My next sermon was already in draft form, so I looked it over with new eyes. The process was painful. Ideas. Deleted. Topic sentences. Repeated. And repeated again. (“Not slavishly”, said Dave. “Vary the words each time, but make sure you don’t add any new information.”)
More help came from Clifford Warne, veteran host of Australian Christian Television spots for kids, and master storyteller. When I asked him for tips, the answer came in the gift of the book Say What You Mean by Rudolf Flesch.[1] Oddly, it’s a book about writing business letters in natural spoken style. But it was the breakthrough I was looking for. It’s okay to use contractions like ‘can’t’ and ‘don’t’ and ‘won’t’. And it’s okay to start sentences with conjunctions like ‘and’ and ‘but’, too. Even partial sentences are okay. Go on a ‘which hunt’, writes Flesch, and get rid of the ‘thats’ while you’re at it. Simplify sentences. It was all about making communication clear, simple and direct. Between reading this book and taking Dave Ritchie’s advice, my preaching changed overnight. (And my business letters did, too!)
So did it help? It still brings a tear to my eye as I remember the old guy who gripped my hand on the way out of church the next Sunday. “Young fella”, he said warmly, “this morning I was with you every step of the way. Well done.”
Louise was smiling too.
The new black
Perhaps the biggest benefit of all in scripting your sermon is that it can help you make things crystal clear. Clarity is ‘the new black’. Just ask anyone with an iPad or an iPhone.[2] Apple designer Jony Ive explains it this way to L’Uomo Vogue magazine:
The way we approach design is by trying to achieve the most with the very least. We are absolutely consumed by trying to develop a solution that is very simple because as physical beings we understand clarity, we’re comfortable with clarity.[3]
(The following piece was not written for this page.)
DFT results

HSE06 gives Ni2Al (I4/mmm) a theoretical band gap E<sub>g</sub> of 0.00 eV. HSE06 gives AlInHf<sub>4</sub> (P-6m2, hexagonal) (on the lattice of Sc4InAl) an average DOS within approximately ±0.2 eV of the Fermi level of 0.710 states/eV per atom. LDA predicts that Ga<sub>2</sub>InBP<sub>4</sub> (R3m, rhombohedral) (+0.5% biaxial strain in the (0001) plane) has a mean atomic volume of 18.9 Å³/atom. PBEsol+SOC gives antiperovskite InCo<sub>3</sub>N (on the lattice of Co3PdN) a magnetic moment of 0.51 μ_B/atom. RPA@r²SCAN predicts that Mg3CdO4 (P-6m2) has an enthalpy of formation of -2.47 eV per atom. SevenNet-0 (machine-learned potential) gives Cd2Zn2TeS3 (Cm) a Hill-averaged shear modulus G<sub>H</sub> of 15.71 GPa, a Hill-averaged Young's modulus of 42.85 GPa, a Poisson's ratio (Voigt–Reuss–Hill average) of 0.363, a v<sub>L</sub> (polycrystal) of 3.918 km/s, a polycrystalline transverse sound velocity of 1.815 km/s and a Debye temperature Θ<sub>D</sub> from the average sound velocity of 207.6 K. MS2 predicts that PdSrTe (F-43m, cubic) (remark: doubtful: it includes the strain energy of another functional's geometry) has an enthalpy of formation of -1.01 eV per atom. RPA@PBEsol predicts that NiPt<sub>2</sub>Co (P4/mmm, tetragonal) (remark: doubtful: it includes the strain energy of another functional's geometry) has an enthalpy of formation of -0.14 eV per atom. AM05 gives FeCa<sub>2</sub>N<sub>2</sub> (C2/m, monoclinic) (remark: not the ground state) a magnetic moment of 0.39 μ_B/atom. r2SCAN gives Ga<sub>11</sub>Al (Cm, monoclinic) an enthalpy of formation of 0.07 eV per atom. PBEsol predicts that zinc blende gallium mononitride (-3% uniaxial strain along [111]) has a mean atomic volume of 11.2 Å³/atom. Experiment gives unstrained GaN (P63mc) a volume of 11.52 Å³/atom (diffraction). r²SCAN+D3(BJ)-ATM gives Ta<sub>4</sub>Bi<sub>3</sub>InO<sub>16</sub> (P1, triclinic) (remark: doubtful: it includes the strain energy of another functional's geometry) a ΔE<sub>mix</sub> vs. P-1 BiTaO<sub>4</sub> and P-1 InTaO<sub>4</sub> of 13.53 meV/atom. TM predicts that CaSb<sub>2</sub>HfO<sub>6</sub> (R3, rhombohedral) (on the lattice of CaSb2TiO6) has a theoretical band gap E<sub>g</sub> of 2.92 eV. r2SCAN predicts that open-framework Si (Si24) (Cmcm) (+0.5% biaxial strain in the (010) plane) has a mean atomic volume of 21.9 Å³/atom. In experiments on unstrained Si (Fd-3m), the volume is 20.02 Å³/atom (diffraction). PET-OMAD-S (machine-learned potential) predicts that Mg2Zn3S4Te (R3m) has a Hill-averaged shear modulus G<sub>H</sub> of 21.12 GPa, a Hill-averaged Young's modulus of 56.59 GPa, a single-crystal elastic constant C11 of 90.46 GPa, a single-crystal elastic constant C12 of 45.34 GPa, a single-crystal elastic constant C13 of 36.06 GPa and a single-crystal elastic constant C33 of 115.0 GPa. LAK predicts that Ga<sub>3</sub>CoLa (I4mm, tetragonal) has an average DOS within approximately ±0.2 eV of the Fermi level of 0.769 states/eV per atom. PBEsol gives Na<sub>2</sub>RbCsS<sub>2</sub> (P4mm, tetragonal) a hole effective mass (harmonic mean over directions) of 1.246 mₑ, a Hill-averaged shear modulus G<sub>H</sub> of 11.71 GPa, a Hill-averaged Young's modulus of 30.13 GPa, a single-crystal elastic constant C11 of 43.79 GPa and a single-crystal elastic constant C12 of 8.25 GPa. SevenNet-l3i5 (machine-learned potential) predicts that TiAg<sub>2</sub>BeSe<sub>4</sub> (I-42m, tetragonal) has a lowest q = 0 optical phonon frequency ν<sub>opt</sub> (minus sign if imaginary) of 43.33 cm-1. PBEsol gives Ti<sub>2</sub>SiSb<sub>3</sub> (P-4m2, tetragonal) a ρ(300 K) of 34.4 micro-ohm cm. r2SCAN gives Ag<sub>4</sub>LuLa<sub>3</sub>O<sub>4</sub> (I4mm, tetragonal) (remark: doubtful: the cell and its end members may not have kept one structure) a ΔE<sub>mix</sub> vs. P4/nmm LaAgO and P4/nmm LuAgO of 10.75 meV/atom. HSE06 predicts that Sn<sub>2</sub>V<sub>5</sub>Nb (P-4m2, tetragonal) has a theoretical band gap E<sub>g</sub> of 0.00 eV. HSE06 predicts that SnO<sub>2</sub> (tin(IV) oxide) (I-4, tetragonal) has a theoretical smallest valence-to-conduction band gap at the same k-point of 4.179 eV. In experiments on SnO2 (tetragonal, P42/mnm), the band gap is 3.54 eV (300 K). r2SCAN predicts that MnP-type nickel monogermanide has an average DOS within approximately ±0.2 eV of the Fermi level of 0.298 states/eV per atom. Stillinger-Weber (force field) predicts that Hg<sub>4</sub>Te<sub>3</sub>Se (P-43m, cubic) has a K<sub>0</sub> of 44 GPa. BEEF-vdW predicts that GaBrI<sub>2</sub> (Cm, monoclinic) has a Hill-averaged shear modulus G<sub>H</sub> of 2.80 GPa, a Hill-averaged Young's modulus of 7.40 GPa and a Poisson's ratio (Voigt–Reuss–Hill average) of 0.319. PBEsol gives Ca<sub>3</sub>SeC<sub>3</sub> (P-6m2, hexagonal) (remark: without LO-TO splitting) a highest optical phonon frequency at Γ of 1727 cm-1. PET-MAD-S 1.6+D3(BJ) (machine-learned potential) gives Cu<sub>2</sub>MgGeSeTe<sub>3</sub> (Cm, monoclinic) a K<sub>0</sub> of 54 GPa. PBEsol predicts that CuPdTiHf (P4mm, tetragonal) has a single-crystal elastic constant C13 of 124.8 GPa, a single-crystal elastic constant C33 of 214.8 GPa, a single-crystal elastic constant C44 of 93.20 GPa, a ħω_p (directional average) of 4.123 eV, an intraband plasma frequency ω<sub>p</sub> (E ∥ ab) of 4.221 eV and a c-axis Drude plasma frequency of 3.919 eV. rVV10 predicts that Hf3Te2 (I4/mmm) (+3% uniaxial strain along [100]) has a mean atomic volume of 25.9 Å³/atom. N12 predicts that SbOF (antimony(III) oxide fluoride) (R-3m, rhombohedral) has a mean atomic volume of 15.4 Å³/atom. Experiment gives SbOF (Pnma) a volume of 16.62 Å³/atom (diffraction). r2SCAN predicts that Ru2CuAl3 (Cmmm) has a density of 7.319 g/cm3, an average nearest-neighbor distance of 2.537 Å, a cell length a of 4.126 Å, a lattice constant b of 12.50 Å, a c-axis length of 3.050 Å and an average distance from the Cu site to its 14 nearest neighbors of 2.744 Å. r2SCAN predicts that SnLu<sub>4</sub>C<sub>2</sub>Sb (P-6m2, hexagonal) (remark: without LO-TO splitting) has a highest optical phonon frequency at Γ of 509 cm-1.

At the end of his letter to the Colossians, Paul asks his friends to pray that God will equip him to preach. Look at his words:
At the same time, pray also for us, that God may open to us a door for the word, to declare the mystery of Christ, on account of which I am in prison—that I may make it clear, which is how I ought to speak. (Col 4:3-4)
Paul’s goal is clarity. Paul asks the Colossians to pray that through his plain words, the previously hidden mystery of Christ would be plain and obvious to all. He’s not trying to be more eloquent; he’s not longing to be wittier or more entertaining. All he wants is to be clear.
JC Ryle (1816-1900), the 19th-century Bishop of Liverpool, was a smart guy. Schooled at Eton, he took first-class honours at Oxford and was invited to join the faculty. But his goal was ministry. When Ryle realized that he had affected a certain ‘eloquent’ style as a curate in Hampshire, however, he went about trying to crucify this pretension. What he had thought impressive was in fact completely counterproductive to gospel preaching:
In fact, to use very long words, to seem very learned, to make people go away after a sermon, saying, “How fine! how clever! how grand!” all this is very easy work. But to write what will strike and stick, to speak or to write that which at once pleases and is understood, and becomes assimilated with a hearer’s mind and a thing never forgotten—that, we may depend upon it, is a very difficult thing and a very rare attainment.[4]
Clarity. Being comprehensible without being condescending. Being simple without being simplistic. As Einstein put it, “Everything should be made as simple as possible, but no simpler”.
I want to challenge you to work harder at preaching more clearly. I want to push you to prepare in a way that combines your heartfelt passion with hardheaded clarity, in a package that’s well planned, conversational and clear… and not too long. Are you ready for the challenge?